_What you will do_
#1 Using the document excerpt on the Pitkin County caucus, explain in one to three sentences why the event was deemed a success and yet also called a failure.
#2 According to the document excerpt on the Pitkin County caucus, which state does not allow Independents to vote?

The Pitkin County caucus Tuesday, Feb. 5 was deemed a success because of the record turnout of more than 500 voters, but it was a failure because there are almost 4,000 registered Democrats in Pitkin County. A lot more of them would have voted in a primary election, in which they could get in, vote and get out in a matter of minutes.

The “success” of our caucus was a living example of the need to change the system. Packed in like cattle in an 18-wheeler bound for the slaughterhouse (and surely exceeding the fire code), no one could hear anyone else because of the din, much less move around the room to cluster and “caucus” for our preferred candidates or discuss our views, which is the whole point of the caucus.



Apparently the caucus system only works if hardly anyone shows up.

By the time we got to the straw vote and then to the real vote, I know that all I wanted to do was get the hell out of there. If delegates were picked or platform issues discussed, the die-hards must have made those decisions after the crowd dispersed.




I’ve been watching the national TV coverage like a soap-opera addict. It is crazy, all of it. The states, and the parties within the states, have different rules. Some allow Independents to vote (Colorado doesn’t). Some are winner-take-all. Some hold caucuses. Some have primaries, and the system is so convoluted that the news analysts, with all their fancy maps and charts, still are arguing over whether Clinton or Obama got the most delegates on Super Tuesday.

_Provided data_
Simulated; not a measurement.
{"formula": "PtTi2Se6", "space_group": "C2/m", "property": "band gap", "method": {"name": "HSE06, without phonons or spin–orbit coupling, but for the values that name the coupling", "program": "dft", "known_error": "In our tests on nine compounds of Pd, Pt or Ir without moments, none an oxide, fluoride or chloride, HSE06 missed the measured gap by 0.3 eV on average, either way."}, "notes": ["HSE06's band edges were sought on its k-mesh, at points where the ground state's bands lie at or near their edges, and where its own levels pointed to a narrower gap. So a place that symmetry doesn't fix is usually taken from those bands, and is only rough.", "The change that spin–orbit coupling makes to the gap is from HSE06 made self-consistent with it.", "Coordinates of k are in the reciprocal axes of the conventional cell."], "caution": "Some of these results are doubtful; see the notes after them.", "values": {"band_gap_eV": 0.24, "gap_type": "indirect, but nearly direct", "valence_top_at": "Γ", "conduction_bottom_at": "near k = (0.4, 0, 0)", "least_direct_gap_eV": 0.26, "least_direct_gap_at": "Γ", "band_gap_with_spin_orbit_eV": 0.14, "least_direct_gap_with_spin_orbit_eV": 0.17}, "structure": {"cell": {"a": 15.911, "b": 3.608, "c": 7.442, "beta": 107.48}, "sites": [["Pt", "2a", 0, 0, 0], ["Ti", "4i", 0.3313, 0, 0.6705], ["Se", "4i", 0.1663, 0, 0.0839], ["Se", "4i", 0.1642, 0, 0.5714], ["Se", "4i", 0.4995, 0, 0.7646]], "relaxed_in": "r²SCAN+rVV10", "starting_structure": "a calculated one from the Alexandria database"}, "ground_state": {"method": "r²SCAN+rVV10", "program": "dft", "energy_above_hull_meV_per_atom": 48, "band_gap_eV": 0.0, "band_gap_with_spin_orbit_eV": 0.0, "magnetic_order": "none"}, "notes_on_the_results": {"notes": ["At their nearest, the two edges' k-points lie 0.17 Å⁻¹ apart.", "In so narrow a gap the coupling may have inverted the bands, which this calculation doesn't check.", "The remaining notes are on the crystal's structure and ground state.", "The ground state's bands, in r²SCAN+rVV10, touch or overlap only slightly, and that functional can close a real gap."]}, "run_times": {"this_property": ["HSE06 single point with band energies, 9 runs (9 atoms): from 18 s (36 k-points, bands at 5 k-points) to 40 s (80 k-points, bands at 5 k-points) on 16 vCPUs (AMD EPYC), summing to 4.3 min.", "HSE06 single point, 3 runs (9 atoms): from 14 s (36 k-points) to 28 s (80 k-points) on 16 vCPUs (AMD EPYC), summing to 63 s.", "HSE06+SOC single point with band energies, 3 runs (9 atoms, 60 k-points): from 2.2 min (bands at 2 k-points) to 2.3 min (bands at 5 k-points) on 32 vCPUs (AMD EPYC), summing to 6.8 min.", "Together these used 5.1 vCPU-hours."]}}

_Completed exercise_
#1 It was deemed a success because of the record turnout of more than 500 voters. It was called a failure because there are almost 4,000 registered Democrats in Pitkin County, and a lot more of them would have voted in a primary election, in which they could get in, vote and get out in a matter of minutes.

#2 Colorado